187 So. 30 | La. | 1939
[EDITORS' NOTE: THIS PAGE CONTAINS HEADNOTES. HEADNOTES ARE NOT AN OFFICIAL PRODUCT OF THE COURT, THEREFORE THEY ARE NOT DISPLAYED.] *1081 In the year 1925, the Fairmont Realty Company, Inc., the owner of a tract of land *1082 in the Gentilly section of New Orleans, subdivided its property into lots and designated the project as "Fairmont Park Subdivision." The Realty Company, desiring to furnish gas service to the purchasers of lots who might build houses in its subdivision, requested the defendant company, at its own expense, to extend its gas mains for that purpose. The defendant company rejected the request, but agreed to make the required extension upon payment to it by the Realty Company of the estimated cost of the work.
The agreement between the companies was embodied in two written contracts, one entered into on February 25, 1925, and the other entered into on November 12, 1925. Under the contract of February 1925, the defendant company undertook to extend its gas mains, a distance of 4,456 feet at $1.75 per foot, to serve residents of Fairmont Park, and under the contract of November 1925, the defendant company agreed to extend its gas mains, a distance of 1,801 feet at $1.25 per foot, to serve residents of Fairmont Park. In accordance with the terms of these contracts, the Realty Company deposited with the defendant company a total of $10,049.25 to defray the agreed cost of extending the gas mains. In each contract it was provided:
"It is hereby agreed that the deposit will be refunded to the depositor by the Company up to the amount of his total deposit, at the rate of $78.13 for each additional customer served from the extension itself, the company reserving the right to utilize the extension as a part of its distribution *1083 system. If the entire deposit is not refunded within a period of ten years from date, no further refund will be made on account of the deposit."
• • • •
Task directions: According to the court opinion on the Fairmont Park gas mains, how much of the deposit was to be refunded for each additional customer served from the extension itself?

Supplied material:
• • • •
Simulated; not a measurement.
{"formula": "Nb3SBr7", "space_group": "P3m1", "property": "point defect", "of": {"defect": "Nb vacancy"}, "method": {"name": "HSE06 supercell at one k-point, with the atoms held where r²SCAN+rVV10 left them after a search in PBEsol, and corrected for its size", "program": "VASP 6.6.1, with our DFT code for the band gap and the permittivities, and pydefect 0.10.1 for the correction"}, "notes": ["Charges from +3 to −3 were calculated, in a supercell of 55 atoms whose images lie 9.5 Å apart. There, at one mean-value k-point, away from Γ, VASP relaxed twelve defect structures with PBEsol, and then, with r²SCAN+rVV10, the best at each charge that the defect held. A relaxation stops, often at its first step in the second functional, once it is predicted to gain under 4 meV more in the first or 8 meV in the second, and that gain is counted. One that runs out of steps may have up to 50 meV left. The size correction (after Kumagai and Oba) uses a static permittivity of 5.2 to 9.4 by axis."], "caution": "Some of these results are doubtful; see the notes after them.", "values": {"host_band_gap_eV": 1.6, "stable_charges": [0, -1], "further_charges_may_be_stable": true, "transition_levels": [{"charges": "0/-1", "above_valence_band_eV": 0.75, "below_conduction_band_eV": 0.85}]}, "structure": {"cell": {"a": 7.114, "c": 6.32}, "sites": [["Nb", "3d", 0.1347, 0.8653, 0], ["S", "1a", 0, 0, 0.2729], ["Br", "1b", "1/3", "2/3", 0.7775], ["Br", "3d", 0.5017, 0.4983, 0.2283], ["Br", "3d", 0.8308, 0.1692, 0.7324]], "relaxed_in": "r²SCAN+rVV10", "starting_structure": "a calculated one from the Materials Project"}, "ground_state": {"method": "r²SCAN+rVV10", "program": "our DFT code", "energy_above_hull_meV_per_atom": 0, "magnetic_order": "none"}, "notes_on_the_results": {"notes": ["VASP then ran HSE06 on three of the defect's structures and on the perfect cell, with the atoms held. Those are the states that were stable in r²SCAN or might become so, and the hybrid hasn't tested any other charge. The valence-band top is the perfect cell's highest level, moved by r²SCAN's step from its k-point to the true top, and the gap of 1.6 eV is HSE06's by our DFT code.", "As the Fermi level rises through the gap, the defect's charge goes from 0 to −1. (0/−1) lies 0.75 eV above the valence-band top and 0.85 eV below the conduction-band bottom. No positive state was found to be stable in the gap.", "Counting from the valence-band top, the study from r²SCAN+rVV10's energies, in the same gap, has (0/−1) not settled; (−1/−2) at 1.59 eV.", "At a charge of 0, with one unpaired electron and 74% of the atoms' spin on two Nb, its nearest S (at first 2.39 Å away) moves about 0.05 Å inwards, its 5 nearest Br (at first 2.55 to 2.82 Å away) move by up to 0.2 Å outwards and 0.1 Å inwards, and its 2 nearest Nb (at first 2.88 Å away) move about 0.05 Å outwards. At a charge of −1, its nearest S (at first 2.39 Å away) moves about 0.1 Å inwards, its 5 nearest Br (at first 2.55 to 2.82 Å away) move by up to 0.2 Å outwards and 0.1 Å inwards, and its 2 nearest Nb (at first 2.88 Å away) move about 0.05 Å outwards.", "At a charge of 0, HSE06 leaves a force of 1.1 eV/Å, net of any in the perfect cell, on an atom, so that state might gain up to some tenths of an eV by relaxing.", "The study in r²SCAN has these doubts, which the hybrid hasn't tested. Two or more of the vacancy's holes can bond the anions around it in many ways, and the search began from few of those. In our tests on cations' vacancies a wider one lowered some states by over 1 eV, and changed the stable charges of 25 of 38, mostly by adding a positive one low in the gap. So at the charges that hold that many holes the energy may be too high, and a stable charge or a level may be missing or wrong.", "The remaining notes are on the crystal's structure and ground state.", "At its size, the gap in r²SCAN+rVV10 is typically 20 to 40% too narrow, by our tests, and can be under half the real one."], "on_the_method": {"known_error": "This sort of defect wasn't checked systematically, but donors' levels deeper than 0.1 eV were 0.3 eV from measured ones on average, and anion vacancies' 0.5 eV."}}, "run_times": {"this_property": ["Our DFT code, r²SCAN single point, 2 runs (11 atoms): 9 s (48 k-points) and 15 s (162 k-points) on 4 vCPUs (AMD EPYC).", "Our DFT code, r²SCAN single point with band energies (11 atoms, 5×5×5 k-mesh, bands at 75 k-points): 10 s on 16 vCPUs (AMD EPYC).", "Our DFT code, r²SCAN single point with band energies (11 atoms, 5×5×5 k-mesh, bands at 29 k-points): 16 s on 4 vCPUs (AMD EPYC).", "Our DFT code, HSE06 single point with band energies (11 atoms, 80 k-points, bands at 1 k-point): 41 s on 16 vCPUs (AMD EPYC).", "Our DFT code, r²SCAN single point with band energies (11 atoms, 80 k-points, bands at 4 k-points): 9 s on 4 vCPUs (AMD EPYC).", "Our DFT code, r²SCAN DFPT Γ-point phonons, permittivity and Born charges with their ground state (11 atoms, 5×5×5 k-mesh, further k-points of its own for the field's response): 40 s on 16 vCPUs (AMD EPYC).", "pydefect, finite-size charge corrections, 15 runs: 2 to 3 s each on 4 vCPUs, summing to 37 s.", "Its runs, timed or not, include those on the perfect crystal, and the semilocal search for the defect's structures."]}}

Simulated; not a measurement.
{"material": "Sr₀.₅Ca₀.₅TiO₃/CaTiO₃ on SrTiO₃(001)", "family": "junctions of perovskite oxides", "design": {"substrate": "SrTiO3", "face": "001", "first": "Sr0.5Ca0.5TiO3", "second": "CaTiO3"}, "junction": "Sr₀.₅Ca₀.₅TiO₃/CaTiO₃ on SrTiO₃(001)", "structure": "perovskite", "substrate": "SrTiO₃", "face": "(001)", "method": {"program": "dft", "version": "0.2.0 for most permittivities and relaxations of superlattices", "settings": "PAW at 520 eV. Each layer is relaxed in r²SCAN as a strained bulk crystal. Its band edges are those of a dielectric-dependent hybrid, which is PBE0 with its share of exact exchange set once to the inverse of the layer's electronic permittivity in r²SCAN. r²SCAN adds the shifts from a finer k-mesh and from spin–orbit coupling. The potentials at the atoms of an r²SCAN superlattice line up the two layers, whose middles are held while the interfaces relax, and the barriers are the mean of its two interfaces'."}, "check_against_measurements": {"summary": "The barrier for holes was compared with five measured junctions (Schafranek et al., 2011; Treske et al., 2015; Baniecki et al., 2017; Kim et al., 2019; Hoffmann et al., 2026), which are too few for a verdict. Two of the five are photoemission values that their authors think 0.3 and 0.4 eV too small, and two more junctions were left out since laboratories disagree. Its mean error was 0.58 eV in a value, more than the measured values' mean size of 0.34 eV, and 0.43 eV in a change between two junctions, which beats predicting no change (0.73 eV) only through one of the five. Two barriers calculated as 1.1 eV were measured as 0.16 and 0.30 eV, and one calculated as −0.54 eV as 0.15 eV. HSE06, which hadn't been chosen beforehand, did better on the same five, with 0.37 eV in a value and 0.16 eV in a change. The barrier for electrons did worse than predicting no change, with a mean error of 1.2 eV on six junctions, whose values were derived from valence offsets and gaps, or from tunnelling fits that their authors call underestimates (Kim et al., 2017 and 2019; Cho et al., 2021). Alloys and the gaps are unchecked.", "properties": {"barrier for holes": {"bar": "missed, with too few cases, an error in a change of 0.43 eV, against a bar of 0.35 and 0.73 for predicting no change, and an error in a value of 0.58 eV, against a bar of 0.17", "least_change_taken_as_resolved": "0.75 eV"}}, "failed": {"barrier for electrons": "an error in a change of 0.83 eV, against a bar of 0.13 and 0.27 for predicting no change"}}, "warnings": "An alloy is one small ordered cell, the interfaces are undoped, and the atoms don't vibrate. Whether a layer could be grown, or would relax its strain, separate or take another structure, is untested. Each bulk layer keeps a centre of inversion, so a ferroelectric is calculated unpolarised. The superlattice's free planes can polarise. In five junctions with a titanate, barring their moves in the plane changed the r²SCAN line-up by up to 0.05 eV. Relaxed in the DFT code's r²SCAN, eleven alloys' lattice constants lay from 0.1% below to 0.8% above the interpolated ones, so an alloy's strains can be out by that much. Two B cations in equal amounts are in rock-salt order, whose gap may be far from a random alloy's. The layers share an AO plane at one interface and a BO₂ plane at the other, and the barriers are the mean of the two. Those planes leave no charge even where the cations' valences differ, so any electron gas is left out.", "definitions": "The barrier for electrons is the second layer's conduction edge less the first's, and that for holes is the first's valence edge less the second's. Of the four methods, the last is the result, and the only one that the check against measurements speaks of. The substrate only sets the lattice in the plane. Strain is positive under tension, against a lattice that in an alloy is interpolated linearly between calculated ones.", "barriers_from_the_first_layer_into_the_second_eV": {"r²SCAN": {"electrons": 0.014, "holes": 0.194}, "HSE06": {"electrons": 0.037, "holes": 0.186}, "dielectric-dependent hybrid": {"electrons": 0.032, "holes": 0.17}, "that hybrid with spin–orbit coupling": {"electrons": 0.034, "holes": 0.164}}, "calculated_alignment": "between straddling and staggered, as one barrier is under 0.1 eV", "layers": [{"material": "Sr₀.₅Ca₀.₅TiO₃", "is_an_ordered_model_of_an_alloy": true, "strains_along_the_cell_vectors_in_the_plane_percent": [1.14, 1.14], "principal_strains_in_the_plane_percent": [1.14, 1.14], "strain_along_the_growth_percent": -0.58, "mean_bonds_A": {"Ti–O": 1.966}, "mean_B_O_B_angles_degrees": {"in the plane": 163.8, "across the plane": 160.6}, "electronic_permittivity_r2scan": 5.68, "share_of_exact_exchange": 0.176, "orbitals_of_the_edges_r2scan": {"valence": {"O 2p": 0.993, "Ti 3d": 0.005}, "conduction": {"O 2p": 0.024, "Ti 3d": 0.976}}, "gap_eV": {"r²SCAN": 2.483, "HSE06": 3.573, "dielectric-dependent hybrid": 3.639, "that hybrid with spin–orbit coupling": 3.636}, "structure_before_relaxing_A": {"symbols": ["O", "O", "O", "O", "O", "O", "O", "O", "O", "O", "O", "O", "Ti", "Ti", "Ti", "Ti", "Sr", "Ca", "Sr", "Ca"], "cell": [[5.524, 0.0, 0.0], [0.0, 5.524, 0.0], [0.0, 0.0, 7.672861]], "positions": [[1.2429, 1.5191, -0.191807], [4.0049, 1.2429, 0.191807], [1.5191, 4.2811, -0.191807], [4.2811, 4.0049, 0.191807], [0.27622, 0.0, 1.918215], [2.48578, 2.762, 1.918215], [1.2429, 1.5191, 4.028238], [4.0049, 1.2429, 3.644623], [1.5191, 4.2811, 4.028238], [4.2811, 4.0049, 3.644623], [-0.27622, 0.0, 5.754645], [3.03822, 2.762, 5.754645], [0.0, 0.0, 0.0], [2.762, 2.762, 0.0], [0.0, 0.0, 3.83643], [2.762, 2.762, 3.83643], [2.762, 0.0, 1.918215], [0.0, 2.762, 1.918215], [2.762, 0.0, 5.754645], [0.0, 2.762, 5.754645]]}, "structure_after_relaxing_A": {"symbols": ["O", "O", "O", "O", "O", "O", "O", "O", "O", "O", "O", "O", "Ti", "Ti", "Ti", "Ti", "Sr", "Ca", "Sr", "Ca"], "cell": [[5.524, 0.0, 0.0], [0.0, 5.524, 0.0], [0.0, 0.0, 7.680482]], "positions": [[1.233741, 1.529197, 7.377314], [4.021328, 1.258563, 0.075927], [1.502672, 4.265437, 7.604555], [4.290259, 3.994803, 0.303168], [0.233055, 0.21989, 1.92012], [2.452506, 2.632351, 1.92012], [1.233741, 1.529197, 4.143409], [4.021328, 1.258563, 3.764314], [1.502672, 4.265437, 3.916168], [4.290259, 3.994803, 3.537073], [5.290945, -0.21989, 5.760361], [3.071494, 2.891649, 5.760361], [0.0, -0.0, -0.0], [2.762, 2.762, -0.0], [0.0, -0.0, 3.840241], [2.762, 2.762, 3.840241], [2.789813, -0.061017, 1.92012], [0.022833, 2.663998, 1.92012], [2.734187, 0.061017, 5.760361], [-0.022833, 2.860002, 5.760361]]}}, {"material": "CaTiO₃", "is_an_ordered_model_of_an_alloy": false, "strains_along_the_cell_vectors_in_the_plane_percent": 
"agreement_of_the_methods": "HSE06, r²SCAN+rVV10 and rev-vdW-DF2 agree on the sign of the formation energy from the elements, and span 0.43 eV, or 16% of the largest. HSE06, screened hybrid, r²SCAN+rVV10 and rev-vdW-DF2 agree on its charge at mid-gap. From the vacuum, the 4 functionals' (+1/0) levels span 0.16 eV, or 7% of HSE06's gap. From the vacuum, the 4 functionals' (0/-1) levels span 0.14 eV, or 6% of HSE06's gap.", "states": [{"charge": 1, "method": "HSE06", "net_spin_μB": 2, "structure": "One C lies 0.64 Å inwards from a site of Te, with 1 H at 1.10 Å and 3 Ga at 2.01 Å. One H lies 0.46 Å outwards from a site of Te, with 1 C at 1.10 Å. Around a taken site of Te, Ga–Ga has closed from 4.09 to 3.31 Å, Ga–Ga has closed from 4.09 to 3.32 Å and Ga–Ga has closed from 4.09 to 3.35 Å.", "largest_moments_μB": ["Te 0.15", "Te 0.09", "Te 0.09", "Te 0.09", "Ga 0.08", "Te 0.07", "Ga 0.07"], "Bader_charges_e": ["C -1.16", "H +0.04"], "one_electron_levels_in_the_gap_eV": {"HSE06": ["0.04: down, filled, 62% on Te, 38% on Ga", "0.21: down, empty, 61% on Te, 38% on Ga", "0.33: down, empty, 60% on Te, 36% on Ga"], "r²SCAN+rVV10 with spin–orbit coupling": ["0.07 (×2): empty"]}, "charge_correction_eV": 0.64, "nearest_atoms": ["C 0.00 0.00 1.79", "H 0.00 0.00 2.89", "Ga -1.66 0.96 1.21", "Ga -0.03 -1.92 1.19", "Ga 1.65 0.98 1.19", "Ga 2.01 1.19 -1.26", "Ga -0.03 -2.34 -1.26", "Ga -2.02 1.16 -1.29", "Te 1.96 -3.44 2.30", "Te 3.95 0.02 2.32", "Te 1.99 3.42 2.39", "Te -1.97 -3.43 2.38", "Te -1.97 3.42 2.30", "Te -3.96 -0.01 2.31"], "next_states_found": [{"higher_by_eV": {"HSE06": 0.03}, "net_spin_μB": 0, "structure": "One C lies 0.70 Å inwards from a site of Te, with 1 H at 1.10 Å and 3 Ga at 2.01 Å. One H lies 0.40 Å outwards from a site of Te, with 1 C at 1.10 Å. Around a taken site of Te, Ga–Ga has closed from 4.09 to 3.35 Å (×3)."}, {"higher_by_eV": {"HSE06": 0.65}, "net_spin_μB": 0, "structure": "One C lies 0.58 Å inwards and 0.25 Å sideways from a site of Te, with 1 H at 1.10 Å and 3 Ga at 1.99 Å. One H lies 0.52 Å outwards and 0.26 Å sideways from a site of Te, with 1 C at 1.10 Å. Around a taken site of Te, Ga–Ga has closed from 4.09 to 3.19 Å and Ga–Ga has closed from 4.09 to 3.28 Å (×2). Of the host's atoms, these have drawn together: Te–Te from 4.09 to 2.78 Å. Of the host's atoms, these have drawn apart: Ga–Te from 2.67 to 3.82 Å and Ga–Te from 2.67 to 3.83 Å."}]}, {"charge": 0, "method": "HSE06", "net_spin_μB": 1, "structure": "One C lies 0.65 Å inwards from a site of Te, with 1 H at 1.10 Å and 3 Ga at 2.01 Å. One H lies 0.45 Å outwards from a site of Te, with 1 C at 1.10 Å. Around a taken site of Te, Ga–Ga has closed from 4.09 to 3.33 Å (×3).", "largest_moments_μB": ["Te 0.17"], "Bader_charges_e": ["C -1.16", "H +0.04"], "one_electron_levels_in_the_gap_eV": {"HSE06": ["0.01: up, filled, 61% on Te, 36% on Ga", "0.05 (×2): down, filled, 61% on Te, 38% on Ga", "0.31: down, empty, 60% on Te, 36% on Ga"], "r²SCAN+rVV10 with spin–orbit coupling": ["0.04: filled", "0.12: empty"]}, "nearest_atoms": ["C 0.00 0.00 1.78", "H 0.00 0.00 2.87", "Ga -1.66 0.96 1.19", "Ga 1.67 0.96 1.19", "Ga 0.00 -1.93 1.19", "Ga 0.00 -2.36 -1.26", "Ga 2.04 1.18 -1.27", "Ga -2.04 1.18 -1.27", "Te -1.98 3.42 2.34", "Te 3.95 0.01 2.35", "Te 1.98 3.42 2.35", "Te 1.97 -3.43 2.36", "Te -3.95 0.00 2.35", "Te -1.97 -3.43 2.36"]}, {"charge": -1, "method": "HSE06", "net_spin_μB": 0, "structure": "One C lies 0.57 Å inwards from a site of Te, with 1 H at 1.10 Å and 3 Ga at 2.01 Å. One H lies 0.53 Å outwards from a site of Te, with 1 C at 1.10 Å. Around a taken site of Te, Ga–Ga has closed from 4.09 to 3.28 Å (×3).", "Bader_charges_e": ["C -1.15", "H +0.02"], "one_electron_levels_in_the_gap_eV": {"HSE06": ["0.06 (×3): filled, 61% on Te, 37% on Ga"], "r²SCAN+rVV10 with spin–orbit coupling": ["0.01 (×2): filled", "0.07 (×2): filled"]}, "charge_correction_eV": 0.66, "nearest_atoms": ["C 0.00 0.00 1.85", "H 0.00 0.00 2.95", "Ga -1.64 0.95 1.18", "Ga 1.64 0.95 1.17", "Ga 0.00 -1.90 1.17", "Ga -1.96 1.13 -1.27", "Ga 0.00 -2.27 -1.27", "Ga 1.96 1.13 -1.27", "Te 1.96 -3.42 2.39", "Te 3.94 0.00 2.39", "Te 1.98 3.40 2.39", "Te -3.94 0.00 2.39", "Te -1.96 -3.42 2.39", "Te -1.98 3.41 2.39"]}], "lowest_neutral_shapes_of_the_search": [{"method": "r²SCAN+rVV10, roughly, in the small cell", "above_the_lowest_eV": 0.0, "net_spin_μB": 1, "structure": "One C lies 0.52 Å inwards from a site of Te, with 1 H at 1.10 Å and 3 Ga at 2.02 Å. One H lies 0.58 Å outwards from a site of Te, with 1 C at 1.10 Å. Around a taken site of Te, Ga–Ga has closed from 4.06 to 3.25 Å (×2) and Ga–Ga has closed from 4.06 to 3.33 Å."}, {"method": "r²SCAN+rVV10, roughly, in the small cell", "above_the_lowest_eV": 1.04, "net_spin_μB": 1, "structure": "One C lies 1.08 Å inwards from a site of Te, with 1 H at 1.11 Å and 3 Ga at 2.01 (×2) and 2.04 Å. One H lies 2.18 Å inwards from a site of Te, with 1 C at 1.11 Å. Around a taken site of Te, Ga–Ga has closed from 4.06 to 3.47 Å, Ga–Ga has closed from 4.06 to 3.49 Å and Ga–Ga has closed from 4.06 to 3.53 Å."}, {"method": "r²SCAN+rVV10, roughly, in the small cell", "above_the_lowest_eV": 2.0, "net_spin_μB": 1, "structure": "One C lies 1.83 Å inwards and 1.10 Å sideways from a site of Te, with 1 H at 1.10 Å and 3 Ga at 1.90, 2.04 and 2.06 Å. From it, that site's other neighbours are 1 Ga at 3.38 Å. One H lies 1.78 Å inwards and 0.79 Å sideways from a site of Te, with 1 C at 1.10 Å. Around a taken site of Te, Ga–Ga has closed from 4.06 to 3.57 Å. Of the host's atoms, these have drawn apart: Ga–Ga from 2.43 to 3.07 Å."}, {"method": "r²SCAN+rVV10, roughly, in the small cell", "above_the_lowest_eV": 2.05, "net_spin_μB": 1, "structure": "One Ga lies 0.41 Å inwards and 1.04 Å sideways from a site of Ga, with 1 Ga at 2.43 Å and 2 Te at 2.66 and 2.70 Å. One C lies 1.75 Å inwards and 0.87 Å sideways from a site of Te, with 1 H at 1.10 Å and 3 Ga at 1.91 and 2.06 (×2) Å. One H lies 1.71 Å inwards and 0.77 Å sideways from a site of Te, with 1 C at 1.10 Å. Around a taken site of Te, Ga–Ga has closed from 4.06 to 3.57 Å. Those two sites are 2.67 Å apart. Of the host's atoms, these have drawn apart: Ga–Ga from 2.43 to 3.02 Å."}], "run_times": ["r²SCAN+rVV10 single point in our DFT code (36 atoms): 15 s on 4 vCPUs (AMD EPYC).", "r²SCAN+rVV10 rough relaxations of the search, up to eight in turn, in our DFT code, 15 runs (37 atoms): 60 to 1,137 s each on 4 vCPUs (AMD EPYC, Intel Xeon).", "relaxations with a learned potential, and not DFT (37 atoms): 6 s on one shared H100.", "relaxations with the learned potential PET-MAD, and not DFT (37 atoms): 116 s on 16 vCPUs (AMD EPYC).", "r²SCAN+rVV10 single point in our DFT code, 6 runs (144 to 145 atoms): 92 to 391 s each on 16 vCPUs (AMD EPYC, Intel Xeon).", "r²SCAN+rVV10 relaxation in our DFT code, 10 runs (145 atoms): 110 to 496 s each on 16 vCPUs (AMD EPYC, Intel Xeon).", "r²SCAN+rVV10 relaxation in our DFT code, 3 runs (145 atoms): 223 to 585 s each on 60 vCPUs (AMD EPYC, Intel Xeon).", "r²SCAN+rVV10 relaxation in our DFT code (145 atoms): 37 s on one H200.", "HSE06 single point in our DFT code (144 atoms): 22 s on one H200.", "HSE06 relaxation in our DFT code, 2 runs (145 atoms): 2,416 to 3,513 s each on 16 vCPUs (Intel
• • • •
Solution to the problem: $78.13